(Yes, they are morons because no reasonable person would think this is fair. You need convoluted nonsense arguments to justify this)
This is the same, but the price is zero. You can take or leave the deal at that price, and you'll probably take it for sufficient academic prestige points ('impact factor', visibility, etc).
By the way, some publishers such as IEEE explicitly allow you to post preprints for free download, eg. at arXiv and on your own web site.
Repeating a phrase or two in a document's introduction isn't going to raise flags from any serious people, but copying data, analysis, or large swaths of text? That's a paddlin'.
No, seriously. If I write 5.000 words on a topic and then re-use 500 words I myself have written earlier without attribution because they are appropriate to the current article, how do you make that «bad manners».
I meant what I said about people who can’t see this without help earlier.
I can also appreciate that in a "publishing papers as research" context you're completely right.
Submitting previously graded work for a new course wastes your own time. It also wastes the professor's time, because they assigned that writing for you to develop a specific skill, and you're trying to not practice whatever they're trying to teach you.
If you have a perfectly matched essay to the assignment, you should talk to the professor about how the assignment can be adapted.
I think you are contradicting yourself. If a previous work has been copy and pasted, and a novel reader doesn't know, wouldn't the reader benefit from the option to actually read the previous work as a whole?
All credible authors I read mentioned quotes from earlier works. In fact, that is on the one hand an ego boost as a prolific writer, and also helps sell more copies in case of being purchasable.
Most credible university profs in Germany from the 1990th for example always referenced their former work and mention changes of the context, or in case of a theory, modifications.
Books for example, are reprinted and it has been mentioned whether changes to the content has been done.
Personally I really see no problem, leaving the decision, whether you copied something or not, to the reader.
Yes, maybe from the "plagiarism" angle is not very relevant, but I would prefer not to have a system in which people try to "flood" repositories (journals, etc) with the same thing over and over. People looking for new information, people reviewing will get most of the burden to "keep things clean" while for the poster that is not a problem.
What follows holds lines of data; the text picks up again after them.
{"compound": "interface of Ga0.25Al0.75As with Sn0.0625Ge0.9375, coherently strained to (001)-oriented Ge", "method": "ML-HSE06 + SOC", "remark": "this method failed a lab check", "barrier height for electrons going from the first layer to the second layer [eV]": -0.17}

Estimates, from a fitted model

For each compound: ML-estimated bandgap [eV]; ML-estimated energy of formation [eV/atom]; ML-estimated volume modulus [gigapascals]
In2Ga3P0.06N4.94, 2.04 -0.44 161
nitrogen trichloride (NCl3), 3.74 0.09 6.8
BiPbNO2, 1.21 -0.72 83
Ba2Sb2Se3O2, 1.74 -1.65 35.5
InHg4As2.65Br3.35, 1.73 -0.43 25.5
Mg3Sb6S10I, 1.65 -0.68 29.6
BaGdAgSe3, 2.10 -1.74 47.7
Mg3PAs, 1.39 -0.82 56
AlTlHgSe3 (aluminum thallium mercury selenide), 1.80 -0.61 27.4
In2Hg0.94Cd0.06Se4 (indium mercury cadmium selenide), 1.34 -0.55 33.1
Ag2SnTeO6, 2.09 -1.11 114
Dy4Ti(SO)4, 0.96 -3.03 101
Na2NiSnS4 (sodium nickel tin sulfide), 1.41 -0.83 36.1
CrCdS4 (chromium cadmium sulfide), 1.54 -0.59 52
Rb0.95Cs0.05NiCl3 (rubidium cesium nickel chloride), 3.37 -1.57 22.3
Li2ZnSiS4, 3.96 -1.22 51
PrTm3S6 (praseodymium thulium sulfide), 2.30 -2.35 78
Y2ZnPtO6, 2.57 -2.57 186
Zn0.9995Pd0.0005S (zinc palladium sulfide), 3.70 -1.06 77
SrZnGeS4, 3.44 -1.22 41.8
CsNdSiS4, 3.67 -1.70 24.9
LiTa3Bi4S12 (lithium tantalum bismuth sulfide), 1.08 -0.78 45.4
Li0.9Ni0.1ZnPS4, 2.67 -0.81 34.7
Fe1.03Cr0.97O3 (iron chromium oxide), 1.72 -2.04 208
BiBr0.41Cl0.59O, 2.94 -1.31 50.0
Cu0.195Li0.455Al0.615Ge0.375S2, 2.87 -1.05 41.9
Rb6TeBr4, 3.63 -1.76 13.6
Cd12Ge17B7.68Bi0.32O58, 4.30 -1.97 127
Sr9B2C4Cl8, 1.81 -1.63 41.2
Co0.07Mo0.93S2 (cobalt molybdenum sulfide), 1.71 -0.93 56
PPtS (P2_1/c), 1.23 -0.60 126
Cr3SiAgSe7, 1.01 -0.62 60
Estimates from a network trained on simulations (not calculations):

- Rb2MgCd2S4 (C2/m, No. 12): ML-r2SCAN+rVV10 CBM effective mass 0.30 m_e
- Li4ScOsS6 (C2): ML-r²SCAN CBM effective mass 2.55 m_e
- CsSi3BP4 (Pbcm, No. 57), carriers: both: ML-HSE06 with spin-orbit coupling where it matters CBM effective mass 0.56 m_e
- Ba2SbO2SCl (P2_1/m, No. 11): ML-r2SCAN+rVV10 CBM effective mass 0.98 m_e
- NaLu2ZnSnHO8 (P1, No. 1): ML-r²SCAN CBM effective mass 0.48 m_e
- FrNiO2 (Cmce): ML-r²SCAN CBM effective mass 14.6 m_e
- As9PH7ClF4 (I-42d): ML-r²SCAN CBM effective mass 1.37 m_e
- KGaCr2I4 (P-42m, No. 111): ML-r2SCAN+rVV10 CBM effective mass 1.31 m_e
- SnW(PO4)2 (C2/m, No. 12): ML-r²SCAN CBM effective mass 11.3 m_e
- CsFr2AlH6 (Fm-3m, No. 225): ML-r²SCAN CBM effective mass 0.37 m_e
- BaInSiH (P3m1, No. 156): ML-r²SCAN CBM effective mass 0.274 m_e
- Ra2Be3ZnF12 (P3221): ML-r2SCAN+U CBM effective mass 0.57 m_e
Estimates, from a fitted model

# ML-estimated volume per atom [Å³]; ML-estimated modulus of elasticity [GPa]; ML-estimated Debye temperature [K]
KH5CON2 | 10.11, 23.3, 330
SmP2Au2 | 19.08, 108, 240
PGa₃Pb₂ | 23.6, 46.3, 150
SrMgV₂Li₂O₈ | 12.00, 114, 500
Cd₀.₉₄Zn₀.₀₆O | 12.95, 124, 340
Al₄Li₃F₂O₃ | 10.79, 139, 610
CsZrP₂O₇F | 15.99, 66, 350
Ge₂H₅N₅ | 10.41, 54, 410
CsH2C3ClO3 | 14.96, 16.3, 200
Cs5RbZnC2N2O6 | 21.8, 26.7, 170
Pnma Rb₃TlO₂ | 26.0, 24.7, 150
LiCs₂CrCl₆ | 26.8, 25.1, 190
Cu₃NiTi₂ZnZr | 14.48, 137, 320
KFeC₄N₄ | 16.96, 32.8, 290
Na₆Fe₃P₄Se₁₆ | 25.4, 27.7, 180
Sm₅Si₃O₁₂F | 13.05, 161, 450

# Surrogate-model predictions for materials that may not exist (not calculations)

With ML-r²SCAN+rVV10 with HSE06 band edges, we obtain for ZnP₂ (001)/PbBr₂ (001) a valence offset (film less substrate) of 1.74 eV.
Calculations on I23 Bi12GeO20(110) on R-3c IrF3(10-14), fit 2 with ML-r²SCAN+rVV10 with HSE06 band edges yield a valence offset (film less substrate) of -0.73 eV.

O32 Ru21 S16 Ti3 (space group Immm) / ML-r2SCANh / ε(0): 20.3
film of niobium monoxide (100) [Pm-3m] on thorium monotelluride (111) [Pm-3m] / ML-r2SCAN+rVV10 (remark: this method failed a lab check) / work of separation (WoS): 2.79 J/m^2
InAs0.1875P0.8125/AlP0.375Sb0.625 on InP(001) / ML-HSE06 + SOC (remark: this method failed a lab check) / E_v(first layer) - E_v(second layer): -0.36 eV
non-crystalline aluminum tellurium scandium oxynitride (Te/(Al+Te+Sc) = 0.41, Sc/(Al+Te+Sc) = 0.16, N/(N+O) = 0.11) / ML-r2SCAN meta-GGA (remark: a learned potential made the glass) / E_form: -2.29 eV per atom
V3Sn contact on silicon(111), with segregated Ag / ML-r2SCAN with HSE06 band edges (remark: this method failed a lab check) / electron injection barrier: 0.38 eV
interface between Si0.6Al0.4O1.1N0.47 and AlGaAs2 / ML-r2SCAN with hybrid band edges (remark: a learned potential made the glass; this method failed a lab check) / conduction band offset (insulator minus the semiconductor): 2.05 eV
Ca9 Cd2 Mg1 O12 (space group R-3m) / ML-r2SCAN and HSE06 / ε(0): 14.6
(0001) N2 Na1 Ta1 surface (space group R-3m) / ML-r2SCAN meta-GGA / E_vac − E_VBM: 1.58 eV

Properties predicted by machine learning for real and hypothetical materials (not first-principles results):

1. monoclinic Mn6(La3O10)(La2O7)2 (P21/m): ML-r2SCAN+U DOS at E_F 0.19 per eV per atom
2. tetragonal Ni7PtSb2 (I4/mmm): ML-r²SCAN DOS at E_F 0.8 per eV per atom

Values estimated by a neural network for possibly hypothetical materials (not calculations)

Sr2CuUO6 (P21/c) was studied in ML-DFT-r2SCAN, where its volume equals 13.9 Å³ per atom.

Ni6Nb2Mo2O17 (R32) was studied in ML-r²SCAN+U, where its volume equals 12.2 Å³ per atom.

Estimates from a network trained on simulations for real and hypothetical materials:

[ML-r2SCAN meta-GGA] Al1 B7 Ru4 (Pmc2_1): heat of formation = -0.3 eV atom⁻¹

Within ML-HSE06+D3, monoclinic In2K3SbTe3 (C2, monoclinic) is found to have a predicted electronic band gap of 1.72 eV.
Within ML-G0W0 with spin-orbit coupling, rhombohedral UScN3 (R3c, rhombohedral) is found to have a predicted electronic band gap of 2.09 eV.
monoclinic Pb2OBr2 (C2/m, monoclinic) was studied in ML-HSE06+D3, where its predicted electronic band gap equals 3.09 eV.
Ti2SiN4 (Pbam) was studied in ML-DFT-HSE06, where its predicted electronic band gap equals 0.24 eV.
# Estimates from a network trained on simulations for materials that may not exist (not calculations)

[ML-DFT-HSE06] orthorhombic Co2MgO3 in Immm: estimated E_gap = 3.8 eV
[ML-DFT-r2SCAN] monoclinic Mg2Li3Si6N6 in Cc: hole effective mass = 1.2 m_0
[ML-r2SCAN+rVV10] triclinic GaEuRb6I4Br8 in P-1: estimated E_gap = 0.2 eV
[ML-r2SCAN with HSE06 band edges] CaAlSiO4F in C2/c, Sb on Si's site, in the growth that favours it most (remark: further charges may be stable): defect formation energy at mid-gap = 2.4 eV
[ML-r2SCAN+rVV10] wurtz-stannite CdAg2SiS4: isotopically pure average lattice thermal conductivity at room temperature (r2SCAN, BTE) = 0.7 W m⁻¹ K⁻¹
[ML-r2SCAN, from the Fermi surface] tetragonal GaMg4Ba5 in P4/mmm: mean free-carrier plasma frequency ωpl = 3.3 eV
[an ML model of a dielectric-dependent hybrid + SOC] β-Sc2O3/β-AlIn0.5Ga0.5O3 heterostructure, coherently strained to (010)-oriented β-Ga2O3 (remark: this method failed a lab check): valence band offset (β-Sc2O3 relative to β-AlIn0.5Ga0.5O3) = 0.2 eV
[ML-DFT-r2SCAN] tetragonal Pt4Co2In2TiY3Ac2 in I4/mmm: plasma energy ħω_p = 2.6 eV
[ML-DFT-r2SCAN] orthorhombic Tb3Ga3PPb2 in Cmcm: plasma energy ħω_p = 3.4 eV
[ML-DFT-r2SCAN] tetragonal InNi2Sc3 in P4/mmm: shear modulus G = 44 GPa
[ML-r2SCAN+rVV10] two-layer AuGaTi2S6 (remark: this method failed a lab check): ideal work of separation = 0.34 J/m²
[ML-DFT-HSE06] TeSeO4 in Cc, (010) surface, from the bulk band edges: IP = 7.9 eV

Just mark it, it'll take seconds.
The expectation is you cite the previous work to clearly indicate it is not new, and that your submission for review is mostly about new research. In some situations overlap is okay, e.g. there's a conference version and then a journal version with additional results. In that case you disclose in writing what the delta is to the editor (who knows your identity while the reviewers do not). This also means in the paper you have to treat the prior work as if it is by a different group to maintain double-blind review.
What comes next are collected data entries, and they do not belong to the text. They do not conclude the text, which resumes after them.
Ba2Ni4AlGe3 (C2221) | ML-r²SCAN | dip reflectivity R<sub>dip</sub> 34.3 %
Hf<sub>3</sub>SnTe<sub>2</sub> (Immm) | ML-r²SCAN+rVV10 | dip reflectivity R<sub>dip</sub> 37.9 %
HfAuCr<sub>4</sub> (Cmcm) | ML-r²SCAN | dip reflectivity R<sub>dip</sub> 50.1 %
YScSnPd (R-3m) | ML-r²SCAN | dip reflectivity R<sub>dip</sub> 40.0 %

| Crystal | Method | Remark | Formation energy per atom (E_form) [eV/atom] |
|---|---|---|---|
| amorphous Fe72Ni22P6 | ML-r²SCAN | a learned potential made the glass | 0.02 |
| a-WAlSi (atomic ratio W:Al:Si = 87:9:4) | ML-r²SCAN | a learned potential made the glass | 0.34 |
| melt-quenched amorphous W–Sn–O (23.5 at.% W, 2 at.% Sn and 74.5 at.% O) | ML-r²SCAN+rVV10 | a learned potential made the glass | -2.19 |
| melt-quenched amorphous SiN:H (38 at.% Si, 35 at.% N and 27 at.% H, 1.903 g/cc) | ML-r²SCAN+rVV10 | a learned potential made the glass | -0.58 |
| melt-quenched amorphous Ta–Ti–Ba–Zr–O (17.9 at.% Ta, 5.1 at.% Ti, 5.1 at.% Ba, 3.8 at.% Zr and 67.9 at.% O) | ML-r²SCAN+rVV10 | a learned potential made the glass | -3.24 |
| melt-quenched amorphous Al–B–In–O (26.4 at.% Al, 10 at.% B, 3.6 at.% In and 60 at.% O) | ML-r²SCAN+rVV10 | a learned potential made the glass | -2.90 |
| melt-quenched amorphous TiSiOH (atomic ratio Ti:Si:O:H = 26:25:6:43, 2.206 g/cc) | ML-r²SCAN+rVV10 | a learned potential made the glass | -0.42 |
| melt-quenched amorphous Hf–Nb–La–O (19.5 at.% Hf, 8.8 at.% Nb, 4.2 at.% La and 67.4 at.% O) | ML-r²SCAN+rVV10 | a learned potential made the glass | -3.51 |
| melt-quenched amorphous InAsTe (atomic ratio In:As:Te = 49:8:43) | ML-r²SCAN+rVV10 | a learned potential made the glass | -0.24 |
| amorphous Ge40Se50Te10 | ML-r²SCAN+rVV10 | a learned potential made the glass | -0.13 |
| melt-quenched amorphous GeSbSe (atomic ratio Ge:Sb:Se = 4:49:47) | ML-r²SCAN+rVV10 | a learned potential made the glass | -0.10 |
| melt-quenched amorphous Si–Y–Nb–O (23.3 at.% Si, 10.1 at.% Y, 1.4 at.% Nb and 65.2 at.% O) | ML-r²SCAN+rVV10 | a learned potential made the glass | -3.21 |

ML-r²SCAN predicts that CaGaSc3O7 (calcium gallium scandium oxide) [C2/c] has a maximum longitudinal phonon frequency at the Gamma point of 757 cm⁻¹.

Neural-network predictions for real and hypothetical materials

Compound & Functional & Remark & Predicted band gap energy by the Tauc method [eV] \\
\hline
amorphous Ta58Hf42 oxynitride with 32% N & ML-r²SCAN with HSE06's shift & a learned potential made the glass; this method failed a lab check & 3.43 \\
amorphous B$_{23.8}$Al$_{6.5}$Ti$_{6.1}$Si$_{1.9}$O$_{61.6}$ & ML-r²SCAN with HSE06's shift & a learned potential made the glass; this method failed a lab check & 4.62 \\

The point is to make it clear what is new research. Trying to get credit for the same research multiple times, and boost citation count, is dishonest to the expectations of the community. It's also a waste of time for reviewers (who volunteer) to review same research over and over again after deciding it's acceptable. Think of it like a OSS maintainer getting pull requests for trivial changes to the code just to boost the green squares on someone's GitHub profile. It's a drain on everyone else and doesn't benefit the project.
It should be no surprise that republishing in multiple journals was accepted in the pre-computer era, where citations were inherently harder to track (and thus less valuable as a metric).
Quoting Upton Sinclair, "It is difficult to get a man to understand something, when his salary depends on his not understanding it."